Canon has worked this out and made a foray into DX-sized mirrorless, even after their M4/3-sized (or so) sensor in the G1 X. Nikon should and I believe will do the same, yet in the meantime both companies have lost a lot of sales to the mirrorless makers, customers that it may be hard to win back in many cases. The reason for the neglect, to ‘push people’ to FX, a format they may really neither want nor need (except for specialised applications), a format that the D800 has shown needs the very best lenses to function well at higher pixel densities, is a very risky proposition. Other brands are making the DX primes and even wonderful zooms to go with them.
I have friends who say they don’t mind about weight, but then their actions speak louder than words, when they tend to use lighter lenses, or a smaller camera, given the chance. People with D700s and a 24-70 f/2.8 are picking up an Olympus OM5 (or Panasonic G1X) and saying, “Hey, this does everything I need to and without the chiropractor!” I think the D600 will be a wonderful camera and open up FX, with it’s fantastic control over depth of field, to a lot more people, yet it will never be as mainstream as, say, the D7000, or even more so, the D3100, or D3XXX. Beautiful, sharp, small primes are the future for enthusiasts. People who salivate over Leica will flock to Fujifilm or others offering something similar. In refusing to offer them and making ever-larger lenses instead, Nikon is looking to the past, to mediums format’s mantra of ‘quality at any size’ for inspiration, ignoring a huge and growing market segment as it does so.

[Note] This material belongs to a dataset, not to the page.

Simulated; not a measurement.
{"formula": "C35H24N2O14Rh2", "space_group": "P-1", "property": "electric field gradients and quadrupole couplings", "method": {"name": "r²SCAN+rVV10", "program": "dft", "known_error": "In our tests on 74 crystals, 83 quadrupole couplings of various elements lay typically 10% from the measured ones, and within 25% four times in five, though small ones can be far off."}, "notes": ["The gradients are for atoms at rest. Vzz is the tensor's principal value of largest size. A coupling is the size of eQVzz/h, for the isotope's tabulated quadrupole moment Q (Stone, IAEA, INDC(NDS)-0833, 2021). A site's number counts its element's sites in the structure's order.", "Our tests had no ²H, and no ¹⁴N in a molecule. Where water or a CH₃, NH₃ or NH₄ group turns, a measured coupling is an average, and can be far smaller.", "The remaining notes are on the crystal's structure and ground state.", "In our tests on compounds of Rh, Ir, Pd, Pt or Au with oxygen or a halogen, the gap in r²SCAN+rVV10 was typically 30 to 50% narrower than HSE06's, which may itself be too wide."], "caution": "Some of these results are doubtful; see the notes after them.", "values": {"sites": {"N": {"Vzz_1e21_V_per_m2": -7.55, "asymmetry": 0.36, "Vzz_axis": "at 59° to its shortest bond (to C)", "isotope": "14N", "quadrupole_coupling_size_MHz": 3.73, "highest_NQR_line_MHz": 3.14}, "H1": {"Vzz_1e21_V_per_m2": 2.78, "asymmetry": 0.08, "isotope": "2H", "quadrupole_coupling_size_MHz": 0.192, "highest_NQR_line_MHz": 0.148}, "H2": {"Vzz_1e21_V_per_m2": 2.88, "asymmetry": 0.04, "isotope": "2H", "quadrupole_coupling_size_MHz": 0.199, "highest_NQR_line_MHz": 0.151}, "H3": {"Vzz_1e21_V_per_m2": 2.87, "asymmetry": 0.05, "isotope": "2H", "quadrupole_coupling_size_MHz": 0.198, "highest_NQR_line_MHz": 0.151}, "H4": {"Vzz_1e21_V_per_m2": 2.86, "asymmetry": 0.06, "isotope": "2H", "quadrupole_coupling_size_MHz": 0.198, "highest_NQR_line_MHz": 0.151}, "H5": {"Vzz_1e21_V_per_m2": 2.88, "asymmetry": 0.06, "isotope": "2H", "quadrupole_coupling_size_MHz": 0.199, "highest_NQR_line_MHz": 0.153}, "H6": {"Vzz_1e21_V_per_m2": 2.79, "asymmetry": 0.07, "isotope": "2H", "quadrupole_coupling_size_MHz": 0.193, "highest_NQR_line_MHz": 0.148}, "H7": {"Vzz_1e21_V_per_m2": 2.89, "asymmetry": 0.04, "isotope": "2H", "quadrupole_coupling_size_MHz": 0.2, "highest_NQR_line_MHz": 0.152}, "H8": {"Vzz_1e21_V_per_m2": 2.79, "asymmetry": 0.06, "isotope": "2H", "quadrupole_coupling_size_MHz": 0.192, "highest_NQR_line_MHz": 0.147}, "H9": {"Vzz_1e21_V_per_m2": 2.86, "asymmetry": 0.04, "isotope": "2H", "quadrupole_coupling_size_MHz": 0.198, "highest_NQR_line_MHz": 0.15}, "H10": {"Vzz_1e21_V_per_m2": 2.86, "asymmetry": 0.06, "isotope": "2H", "quadrupole_coupling_size_MHz": 0.198, "highest_NQR_line_MHz": 0.151}, "H11": {"Vzz_1e21_V_per_m2": 2.87, "asymmetry": 0.06, "isotope": "2H", "quadrupole_coupling_size_MHz": 0.198, "highest_NQR_line_MHz": 0.152}, "H12": {"Vzz_1e21_V_per_m2": 2.89, "asymmetry": 0.03, "isotope": "2H", "quadrupole_coupling_size_MHz": 0.2, "highest_NQR_line_MHz": 0.151}, "Rh": {"Vzz_1e21_V_per_m2": -16.1, "asymmetry": 0.27}, "C1": {"Vzz_1e21_V_per_m2": -3.57, "asymmetry": 0.03}, "C2": {"Vzz_1e21_V_per_m2": 2.84, "asymmetry": 0.85}, "C3": {"Vzz_1e21_V_per_m2": 3.12, "asymmetry": 0.04}, "C4": {"Vzz_1e21_V_per_m2": 3.35, "asymmetry": 0.06}, "C5": {"Vzz_1e21_V_per_m2": 3.31, "asymmetry": 0.11}, "C6": {"Vzz_1e21_V_per_m2": -3.56, "asymmetry": 0.02}, "C7": {"Vzz_1e21_V_per_m2": 2.78, "asymmetry": 0.83}, "C8": {"Vzz_1e21_V_per_m2": 3.12, "asymmetry": 0.01}, "C9": {"Vzz_1e21_V_per_m2": 2.23, "asymmetry": 0.68}, "C10": {"Vzz_1e21_V_per_m2": 3.09, "asymmetry": 0.05}, "C11": {"Vzz_1e21_V_per_m2": 3.23, "asymmetry": 0.12}, "C12": {"Vzz_1e21_V_per_m2": 3.25, "asymmetry": 0.12}, "C13": {"Vzz_1e21_V_per_m2": 3.26, "asymmetry": 0.66}, "C14": {"Vzz_1e21_V_per_m2": 3.2, "asymmetry": 0.18}, "C15": {"Vzz_1e21_V_per_m2": 2.21, "asymmetry": 0.69}, "C16": {"Vzz_1e21_V_per_m2": 3.3, "asymmetry": 0.11}, "C17": {"Vzz_1e21_V_per_m2": 3.23, "asymmetry": 0.65}, "C18": {"Vzz_1e21_V_per_m2": 3.02, "asymmetry": 0.09}, "O1": {"Vzz_1e21_V_per_m2": 7.27, "asymmetry": 0.1, "isotope": "17O", "quadrupole_coupling_size_MHz": 4.5, "highest_NQR_line_MHz": 1.35}, "O2": {"Vzz_1e21_V_per_m2": 7.13, "asymmetry": 0.07, "isotope": "17O", "quadrupole_coupling_size_MHz": 4.41, "highest_NQR_line_MHz": 1.32}, "O3": {"Vzz_1e21_V_per_m2": 7.27, "asymmetry": 0.06, "isotope": "17O", "quadrupole_coupling_size_MHz": 4.5, "highest_NQR_line_MHz": 1.35}, "O4": {"Vzz_1e21_V_per_m2": 10.2, "asymmetry": 0.69, "isotope": "17O", "quadrupole_coupling_size_MHz": 6.31, "highest_NQR_line_MHz": 1.76}, "O5": {"Vzz_1e21_V_per_m2": 10.2, "asymmetry": 0.67, "isotope": "17O", "quadrupole_coupling_size_MHz": 6.29, "highest_NQR_line_MHz": 1.76}, "O6": {"Vzz_1e21_V_per_m2": 10.1, "asymmetry": 0.68, "isotope": "17O", "quadrupole_coupling_size_MHz": 6.27, "highest_NQR_line_MHz": 1.75}, "O7": {"Vzz_1e21_V_per_m2": 10.1, "asymmetry": 0.65, "isotope": "17O", "quadrupole_coupling_size_MHz": 6.26, "highest_NQR_line_MHz": 1.75}}}, "structure": {"cell": {"a": 9.446, "b": 10.085, "c": 10.994, "alpha": 69.97, "beta": 66.11, "gamma": 62.95}, "sites": [["N", "2i", 0.1487, 0.4863, 0.5072], ["H", "2i", -0.0082, 0.3981, 0.3339], ["H", "2i", -0.0059, 0.9043, 0.6265], ["H", "2i", 0.0503, 0.7083, 0.2607], ["H", "2i", 0.1812, 0.8464, 0.2991], ["H", "2i", 0.2126, 0.0881, 0.1493], ["H", "2i", 0.2643, 0.3739, 0.3464], ["H", "2i", 0.2471, 0.2196, 0.9098], ["H", "2i", 0.2566, 0.1941, 0.6899], ["H", "2i", 0.3642, 0.6741, 0.0872], ["H", "2i", 0.3902, 0.0749, 0.272], ["H", "2i", 0.3988, 0.8045, 0.8463], ["H", "2i", 0.4298, 0.9481, 0.6122], ["Rh", "2i", 0.3769, 0.4897, 0.5041], ["C", "1a", 0, 0, 0], ["C", "2i", 0.0033, 0.5566, 0.5922], ["C", "2i", 0.0478, 0.8937, 0.316], ["C", "2i", 0.0264, 0.1856, 0.704], ["C", "2i", 0.0492, 0.9687, 0.6415], ["C", "2i", 0.1314, 0.5721, 0.9904], ["C", "2i", 0.1455, 0.4297, 0.415], ["C", "2i", 0.1985, 0.1299, 0.678], ["C", "2i", 0.2214, 0.9111, 0.6172], ["C", "2i", 0.3054, 0.1398, 0.0984], ["C", "2i", 0.2958, 0.9932, 0.6338], ["C", "2i", 0.3242, 0.2135, 0.964], ["C", "2i", 0.3242, 0.7621, 0.5751], ["C", "2i", 0.4053, 0.1329, 0.1667], ["C", "2i", 0.4439, 0.2802, 0.8967], ["C", "2i", 0.4556, 0.7273, 0.0346], ["C", "2i", 0.4632, 0.3601, 0.7531], ["C", "2i", 0.4757, 0.8002, 0.8998], ["O", "2i", 0.0311, 0.8863, 0.9728], ["O", "2i", 0.0951, 0.5999, 0.8929], ["O", "2i", 0.1675, 0.5452, 0.0878], ["O", "2i", 0.2483, 0.6939, 0.5619], ["O", "2i", 0.3565, 0.3791, 0.7004], ["O", "2i", 0.4143, 0.5962, 0.3064], ["O", "2i", 0.4802, 0.7135, 0.5557]], "relaxed_in": "r²SCAN+rVV10", "starting_structure": "a measured one from the Crystallography Open Database"}, "ground_state": {"method": "r²SCAN+rVV10", "program": "dft", "energy_above_hull_meV_per_atom": 208, "magnetic_order": "none"}, "notes_on_the_results": {"notes": ["By Löwdin's projections, N's p orbital along the axis of Vzz holds 1.54 electrons, and the two across it 1.17 each on average. These counts move charge from anions to cations, so they compare only between sites with like neighbours, and to about 0.03 electron. In our tests such counts followed large changes of a gradient, but not always those of about 10%.", "Where the asymmetry is near 1, Vzz's sign and axis say little."]}, "run_times": {"this_property": ["r²SCAN+rVV10 single point with electric field gradients (77 atoms, 48 k-points): 42 s on 16 vCPUs (AMD EPYC).", "r²SCAN+rVV10 single point (77 atoms, 48 k-points): 76 s on 16 vCPUs (AMD EPYC).", "Together these used 31 vCPU-minutes."]}}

And no, in case anyone is wondering, the Nikon 1 as it stands now is in no position to rectify this! Perhaps some time in the misty future when ultra-bright lenses are easily made and it can achieve depth of field control. I’m sure it can offer more than adequate resolution and even dynamic range (just look at the warm response to Sony’s recent RX100). Yet to offer the control over depth of field a larger format has on, say, an f/1.4 lens is talking f/0.8, or even less. Sorry if my maths are out, but whatever the exact figure, it’s science fiction with today’s technology and for me, at least, some control over depth of field and the resulting ‘bokeh’ is essential.
Looking forward to the far future and yes, of course the Nikon 1 system could reign supreme, with unimaginably good sensors and the lenses o take advantage of them. If Leica can make small yet immaculate primes for generations, it must be possible! But so far, no-one has been able to do so affordably. If a format lives or dies with its lenses, we will be waiting years for the 1 system to mature and for this user, at least, it makes more sense to use other systems like NEX or M4/3 in the meantime, alongside my trusty, yet also evolving, DSLRs.